Martin Luther was born in 1483 and died in 1546.
Martin Luther has published or released items in the following series...
Anchor Library of Religion
Cambridge Texts in the History of Political Thought
Reviews - What do customers think about Commentary on Galatians (Luther Classic Commentaries)?
By Faith Alone (Sola Fide) Jun 25, 2004
This is, in my estimation, the greatest non-canonical book ever written. Luther expounds Paul's epistle to the Galatians with an insight, power and depth of emotion which is sorely lacking in modern commentaries. He is not concerned with the various potential interpretations of "problematic passages" that fill the pages of other commentaries. From the very first page Luther cuts to the heart of the epistle-the doctrine of justification-in the way that only he can. His bold words and plain-sense interpretations result in a work filled with much of the same force and passion that characterized the epistle itself. The grace of God and the love of Jesus Christ cling to every word like the scent of a precious perfume. I cannot recommend this work highly enough. This is the very essence of the gospel as understood by the one who "rediscovered" the doctrines of faith and grace as he teaches us from the words of the one to whom God first revealed those doctrines. If you are looking for an up-to-date critical commentary or a greek-focused exegetical work then you will not find it here, but if you would hear a plain declaration of the power and wisdom of God then you will not find a better treatise apart from the Bible.
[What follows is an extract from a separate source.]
11.80134, 19.650833], [2.966956, 4.058182, 12.093819], [2.983887, 4.061075, 15.077419], [2.968661, 4.051073, 18.06901], [-0.10197, 7.886141, 12.036562], [-0.099953, 7.838694, 15.077419], [-0.093013, 7.872101, 18.103188], [-0.089223, 7.887378, -0.000391], [1.31453, 1.802604, 10.505671], [1.35563, 1.85748, 13.548059], [1.36258, 1.88881, 16.596884], [1.313521, 1.821989, 19.65124], [1.528512, 10.010206, 13.543613], [1.521354, 10.01096, 16.596884], [1.527889, 10.022526, 19.656064], [4.325258, 1.033586, 12.036884], [4.352297, 1.077577, 15.077419], [4.336157, 1.073058, 18.111915], [-1.493442, 10.790408, 12.006503], [-1.468363, 10.822192, 15.077419], [-1.473536, 10.810143, 18.110508], [-1.490209, 10.799435, 0.039812], [0.011693, 4.947544, 10.558707], [-0.006541, 4.884413, 13.556711], [-0.00583, 4.872308, 16.596884], [0.004975, 4.914277, 19.586041], [2.889244, 7.036564, 13.558816], [2.889764, 7.027461, 16.596884], [2.899536, 7.112547, 19.60894]]}}, "run_times": ["r²SCAN relaxation of a strained layer in the DFT code (20 atoms): 32 s on 16 vCPUs (AMD EPYC).", "r²SCAN bands and permittivity of a strained layer in the DFT code (20 atoms): 92 s on 16 vCPUs (AMD EPYC).", "r²SCAN, HSE06, dielectric-dependent hybrid and spin–orbit levels of a strained layer in the DFT code (20 atoms): 115 s on 16 vCPUs (Intel Xeon).", "r²SCAN relaxation of a strained layer in the DFT code (20 atoms): 43 s on 16 vCPUs (Intel Xeon).", "r²SCAN bands and permittivity of a strained layer in the DFT code (20 atoms): 545 s on 16 vCPUs (Intel Xeon).", "r²SCAN, HSE06, dielectric-dependent hybrid and spin–orbit levels of a strained layer in the DFT code (20 atoms): 74 s on 16 vCPUs (AMD EPYC).", "r²SCAN relaxation of the superlattice (140 atoms): 164 s on 16 vCPUs (Intel Xeon)."]}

What the Church Needs Today Jun 4, 2004
When faced with the ineptitude of my walk with the Lord Jesus I must turn to Luther's Commentary on Galatians! It nearly always brings me to tears of joy as Luther expounds on the love of the Lord Jesus for me a sinner. If Christians of today would make this book a constant book of study, second of course to their Bible we as a church would be able to say along with the apostle Peter,"silver and gold we have none,but such as I have give thee..." Its time for revival in America. Luther's Commentary on Galatians was good enough for the Wesley's amd Bunyan as one other reviewer stated. May I say its good enough for us today. Let's reclaim the power of the Gospel of our Lord Jesus Christ and learn the old truth of being justified by faith alone through His grace alone.
His Passion is Contagious; My Favorite Commentary Mar 30, 2004
Not too long ago I wrapped up a year-long study of Galatians. In the process, the Spirit used the book to bring the definition and perils of legalism to bear on my life. Just as in Galatians 3:1, seeing Christ clearly portrayed as crucified for my sins, how could I foolishly even presume to think that there was something that I could add to this salvation?! God used the book to literally change my life: making me fall deeper in love with Christ, shoving me to my knees at the foot of the cross, and revealing and removing many of my personal legalistic hopes of justification other than Christ.
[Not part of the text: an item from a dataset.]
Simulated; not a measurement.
{"material": "amorphous Hf₆₅Ta₂₆Si₉ oxide", "family": "amorphous high-κ oxides", "design": {"base": "Hf", "second": "Ta", "second_percent": 26, "third": "Si", "third_percent": 9, "fourth": null, "fourth_percent": 0, "nitrogen": 0}, "nominal_atomic_percent": {"Hf": 20.77, "O": 68.05, "Si": 2.88, "Ta": 8.31}, "method": "One cell of this glass, which learned potentials quenched from the melt and DFT then relaxed. One cell's values scatter about the glass's. Springs kept the hot anions from pairing. So fast a quench leaves more disorder than a real glass has, and the composition may really crystallise or unmix. VASP then calculated the cells in r²SCAN+rVV10 at one k-point, without spin. A cell counts as relaxed if no force is over 0.15 eV/Å. A learned potential proposes how the ions follow a strain or a field, and directions in which it slides are pinned. That can leave one cell's modulus a fifth too high. The moduli are Voigt's averages, an upper bound. Neighbours are counted within 1.32 times the cation's usual distance to its three nearest anions, and their means are over the cations. The mean bond length averages each kind of bond's median. The formation energy is from the elements' crystals and molecules, whose runs had their own cutoff and k-meshes, with no correction. The electrons' responses are plain r²SCAN's. The spectrum is of independent electrons on a finer mesh, with the empty bands raised by HSE06's shift. Tauc's line is fitted where α is 30,000 to 200,000 per cm, and no gap is given where it ends well below the cells' lowest transitions. The index is at 633 nm, from ε∞ in a finite field, with that spectrum's dispersion.", "check_against_measurements": {"summary": "Against measurements on dense films and bulk glasses of oxides and oxynitrides, this method's mean error, and its root-mean-square error in a change, were: density 1% low and 5% (45 cases); Young's modulus 18% low and 21% (29 cases); index 1% high and 3% (34 cases); dielectric constant κ 3% low and 37% (76 cases); Tauc gap 13% low and 23% (31 cases, and 1 with no value). Over amorphous materials of all sorts, they were 1% high and 2% for 50 bond lengths, and 1% high and 13% for 53 coordination numbers. No formation energy or thermal conductivity was compared.", "properties": {"density": {"bar": "met", "least_change_taken_as_resolved": "12%"}, "Young's modulus": {"bar": "missed, with an error in a change of 21% (23% among films), against a bar of 11% and 64% for predicting no change", "least_change_taken_as_resolved": "26%"}, "refractive index": {"bar": "missed, with an error in a change of 4.1% among films, against a bar of 3.5% and 19% for predicting no change", "least_change_taken_as_resolved": "7%"}, "dielectric constant κ": {"bar": "missed, with an error in a change of 37% (45% among films), against a bar of 15% and 90% for predicting no change", "least_change_taken_as_resolved": "57%"}, "Tauc gap": {"bar": "missed, with an error in a change of 23%, against a bar of 9% and 39% for predicting no change", "least_change_taken_as_resolved": "26%"}, "mean bond length": {"bar": "missed, with an error in a change of 2.7% among films, against a bar of 2% and 22% for predicting no change", "least_change_taken_as_resolved": "4%"}, "mean coordination number": {"bar": "missed, with an error in a change of 13% (15% among films), against a bar of 10% and 69% for predicting no change", "least_change_taken_as_resolved": "17%"}}}, "atoms_in_the_cell": {"Hf": 20, "O": 66, "Si": 3, "Ta": 8}, "density_g_per_cm3": 8.241, "youngs_modulus_gpa": 107.354, "mean_coordination": 5.968, "mean_bond_length_angstrom": 2.046, "formation_energy_ev_per_atom": -3.428, "static_dielectric_constant": 15.581, "refractive_index": 2.028, "tauc_gap_ev": 5.025, "bulk_modulus_gpa": 84.539, "shear_modulus_gpa": 41.663, "electronic_dielectric_constant": 3.985, "hse06_gap_between_levels_at_gamma_ev": 4.981, "failures": [], "structure_from_the_learned_potential": {"cubic_cell_side_angstrom": 10.802, "positions_angstrom": {"Hf": [[8.047, 4.472, 9.53], [8.794, 7.782, 10.402], [4.743, 8.289, 5.845], [0.824, 9.625, 10.148], [9.044, 2.318, 6.613], [2.891, 5.242, 0.979], [5.519, 7.923, 9.37], [8.125, 0.112, 9.072], [6.2, 10.447, 0.946], [6.308, 6.134, 1.167], [4.958, 5.27, 7.262], [9.722, 5.581, 6.675], [2.462, 2.324, 10.283], [0.645, 8.145, 2.5], [3.838, 8.376, 1.546], [0.849, 8.761, 6.435], [5.734, 2.694, 10.2], [7.449, 8.46, 3.127], [0.958, 1.159, 7.471], [10.204, 5.021, 1.421]], "O": [[3.811, 9.843, 5.138], [9.295, 4.116, 7.93], [6.986, 6.637, 10.044], [4.712, 3.515, 6.422], [6.271, 4.519, 8.535], [4.1, 2.032, 9.072], [2.786, 7.714, 6.546], [5.909, 8.355, 1.704], [9.547, 3.241, 0.444], [8.699, 6.916, 8.034], [0.594, 6.745, 7.363], [2.779, 5.221, 7.012], [4.61, 5.359, 2.254], [7.148, 9.158, 10.182], [9.909, 1.318, 2.823], [2.785, 1.196, 4.237], [1.917, 5.381, 9.941], [8.242, 6.35, 5.432], [6.107, 7.316, 7.372], [6.412, 3.532, 4.469], [5.164, 1.225, 5.29], [0.404, 5.138, 5.343], [9.599, 9.474, 9.509], [1.232, 2.558, 8.832], [8.165, 0.49, 0.387], [2.005, 8.091, 9.502], [8.624, 4.481, 2.646], [6.011, 0.541, 9.294], [10.575, 8.339, 0.65], [9.47, 9.08, 3.449], [0.569, 10.565, 5.592], [0.188, 0.698, 0.098], [7.218, 10.305, 2.631], [7.046, 2.269, 6.737], [4.13, 6.53, 8.658], [4.282, 10.326, 2.243], [2.526, 0.251, 9.775], [2.297, 1.677, 1.429], [5.567, 1.515, 0.916], [6.496, 6.237, 3.366], [0.944, 10.24, 3.139], [4.553, 9.503, 10.419], [10.527, 6.449, 2.685], [4.535, 6.873, 0.245], [8.119, 7.285, 1.516], [9.688, 8.511, 6.126], [3.074, 5.393, 4.103], [4.245, 7.71, 3.635], [6.71, 4.317, 0.411], [2.115, 9.505, 1.206], [1.224, 7.732, 4.59], [5.035, 6.163, 5.397], [1.252, 4.274, 1.429], [8.81, 0.761, 5.257], [0.194, 2.308, 6.149], [7.662, 2.477, 9.51], [3.085, 0.734, 7.003], [6.732, 8.566, 5.098], [8.921, 3.991, 5.396], [9.486, 5.779, 10.484], [2.29, 7.048, 1.813], [4.663, 9.333, 7.779], [3.868, 3.731, 0.051], [9.651, 1.037, 8.083], [7.581, 9.712, 7.545], [0.932, 9.931, 8.062]], "Si": [[4.605, 6.1, 3.755], [5.842, 2.608, 5.755], [3.689, 0.603, 5.462]], "Ta": [[9.612, 1.493, 0.989], [4.207, 0.045, 8.848], [1.958, 6.071, 5.417], [10.047, 10.735, 4.201], [7.741, 4.838, 4.195], [2.208, 6.517, 8.549], [2.578, 0.301, 2.552], [7.918, 8.122, 6.688]]}}, "structure_relaxed_by_dft": {"cubic_cell_side_angstrom": 10.745, "positions_angstrom": {"Hf": [[8.078, 4.406, 9.527], [8.751, 7.754, 10.317], [4.7, 8.239, 5.795], [0.825, 9.597, 10.101], [9.006, 2.324, 6.567], [2.879, 5.196, 1.032], [5.477, 7.872, 9.317], [8.076, 0.147, 9.017], [6.168, 10.399, 0.951], [6.292, 6.097, 1.148], [4.943, 5.19, 7.247], [9.668, 5.587, 6.647], [2.42, 2.349, 10.224], [0.637, 8.124, 2.506], [3.814, 8.341, 1.518], [0.864, 8.711, 6.392], [5.702, 2.694, 10.125], [7.415, 8.399, 3.112], [0.952, 1.161, 7.399], [10.146, 5.038, 1.426]], "O": [[3.692, 9.769, 5.093], [9.264, 4.101, 7.889], [6.945, 6.593, 9.979], [4.663, 3.452, 6.372], [6.238, 4.42, 8.535], [4.054, 2.039, 9.017], [2.78, 7.631, 6.535], [5.888, 8.298, 1.683], [9.468, 3.304, 0.371], [8.656, 6.918, 8.019], [0.586, 6.724, 7.36], [2.758, 5.16, 6.993], [4.63, 5.298, 2.244], [7.098, 9.111, 10.11], [9.838, 1.355, 2.783], [2.774, 1.252, 4.23], [1.896, 5.33, 9.934], [8.168, 6.331, 5.411], [6.072, 7.256, 7.328], [6.376, 3.483, 4.435], [5.171, 1.144, 5.262], [0.397, 5.13, 5.32], [9.558, 9.453, 9.449], [1.21, 2.571, 8.752], [8.127, 0.456, 0.4], [2.034, 8.052, 9.486], [8.58, 4.436, 2.624], [5.966, 0.545, 9.247], [10.528, 8.294, 0.642], [9.427, 9.024, 3.427], [0.543, 10.508, 5.567], [0.171, 0.742, 0.081], [7.191, 10.251, 2.639], [7.01, 2.252, 6.723], [4.117, 6.451, 8.629], [4.276, 10.276, 2.233], [2.498, 0.274, 9.753], [2.297, 1.7, 1.425], [5.552, 1.525, 0.917], [6.478, 6.23, 3.35], [0.934, 10.22, 3.127], [4.512, 9.449, 10.365], [10.466, 6.431, 2.727], [4.499, 6.82, 0.251], [8.097, 7.224, 1.502], [9.644, 8.436, 6.084], [3.056, 5.318, 4.035], [4.229, 7.655, 3.628], [6.709, 4.271, 0.419], [2.098, 9.476, 1.212], [1.265, 7.7, 4.564], [5.009, 6.094, 5.377], [1.225, 4.228, 1.446], [8.723, 0.764, 5.217], [0.191, 2.292, 6.046], [7.672, 2.394, 9.464], [3.08, 0.739, 6.97], [6.673, 8.542, 5.07], [8.873, 4.001, 5.382], [9.464, 5.776, 10.412], [2.276, 7.012, 1.814], [4.637, 9.282, 7.722], [3.862, 3.723, 0.053], [9.622, 1.031, 8.013], [7.52, 9.701, 7.485], [0.966, 9.878, 8.023]], "Si": [[4.597, 6.042, 3.736], [5.814, 2.553, 5.717], [3.663, 0.594, 5.425]], "Ta": [[9.529, 1.546, 0.955], [4.16, 0.052, 8.801], [1.98, 6.014, 5.382], [9.975, 10.706, 4.158], [7.688, 4.81, 4.17], [2.191, 6.464, 8.533], [2.579, 0.328, 2.55], [7.86, 8.097, 6.653]]}}, "run_times": ["melt and quench on the learned potential PET-MAD-S 1.6 (with VASP's single points, to correct its pressure), 6 runs (97 to 100 atoms): 5,859 to 12,760 s each on 4 vCPUs (AMD EPYC).", "r²SCAN+rVV10 relaxation in VASP, 6 runs (97 to 100 atoms): 338 to 786 s each on 16 vCPUs (AMD EPYC, Intel Xeon).", "r²SCAN response to a field in VASP, 4 runs (97 to 100 atoms): 1,184 to 1,733 s each on 16 vCPUs (AMD EPYC, Intel Xeon).", "r²SCAN+rVV10 force constants in VASP, 4 runs (97 to 100 atoms): 694 to 734 s each on 16 vCPUs (AMD EPYC).", "r²SCAN+rVV10 elastic constants in VASP, 6 runs (97 to 100 atoms): 855 to 2,140 s each on 16 vCPUs (AMD EPYC, Intel Xeon).", "HSE06 levels in VASP, 4 runs (97 to 100 atoms): 276 to 430 s each on 16 vCPUs (AMD EPYC, Intel Xeon).", "r²SCAN optical spectrum in VASP, 4 runs (97 to 100 atoms): 651 to 846 s each on 16 vCPUs (AMD EPYC).", "r²SCAN response to a field in VASP (again, by damped steps, as the Born charges had missed their sum rule) (100 atoms): 3,059 s on 16 vCPUs (AMD EPYC)."]}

That is what I love about Luther's commentary. Luther was learning this stuff and loving it as he was teaching it. He was not a theologian who had the benefit of walking in the steps of bible-loving, grace-espousing mentors. He was pierced by the word and the Spirit changed his heart by it. This is what you see in Galatians. During my study I read many great commentaries, but my favorite was Luthers. Luther acts in this commentary as both an exegete and a pastor. This is a commentary that you may just want to curl up with on the couch after you finish studying a section and read and read again. His passion is contagious.
(By the way, my other favorite Galatians commentaries were MacArthur's and Hendriksen's. Calvin's and Stott's came in a close #4 and #5). I hope this helps.
One of the best on Galatians obtainable. Apr 15, 2002
Martin Luthers work on the Book of Galations surpasses most in that this is the book that lead Martin Luther to understand Grace, so he naturaly pours out in it in his great gift of understanding the teachings of God's word. Martin Luther prepared a book worthy of all the praise it has received and is of great benifit to all who seek to gain a greater understanding of the Book of Galations. These are the books that helped the Church grow in strength, and are greatly in need of being studied today.
Justification by Faith in all its Monumental Brilliance Aug 30, 2000
Martin Luther (1483-1546 AD) became an Augustinian, Roman Catholic monk where he studied the Word of God diligently while still in the monastery. His study convinced him to post his 95 theses, statements he wanted to debate within the context of the Church to restore it. The rest is history as Martin Luther was excommunicated from the Roman Catholic church and became the first "Lutheran."
Luther was convinced that: God justifies a person (declares him righteous and acquits him) by faith alone and not by works, each believer has access to God directly apart from any human intermediaries, and the Scriptures are the true source of authority for both faith and life. Many of his doctrines, especially on justification, he covered brilliantly in his commentary on Galatians. And rightly so, for Galatians was his favorite book, his "Katherine," and it was central to his understanding of the gospel.
Luther's Commentary on Galatians in the history of the Christian Church is very remarkable. It presents like no other of the central thought of Christianity: the justification of the sinner for the sake of Christ's merits alone. Luther also delineates the difference between Law (what God demands from us) and Gospel (what God has done and does for us); in this text, we understand his "simul justus et peccator," that is, a Christian is simultaneously 100 % saint and 100 % sinner.
To understand Christian theology and justification by faith, reading this commentary is proper, right, for our eternal good--for Luther explains the doctrines of the Scriptures in forthright boldness and clarity.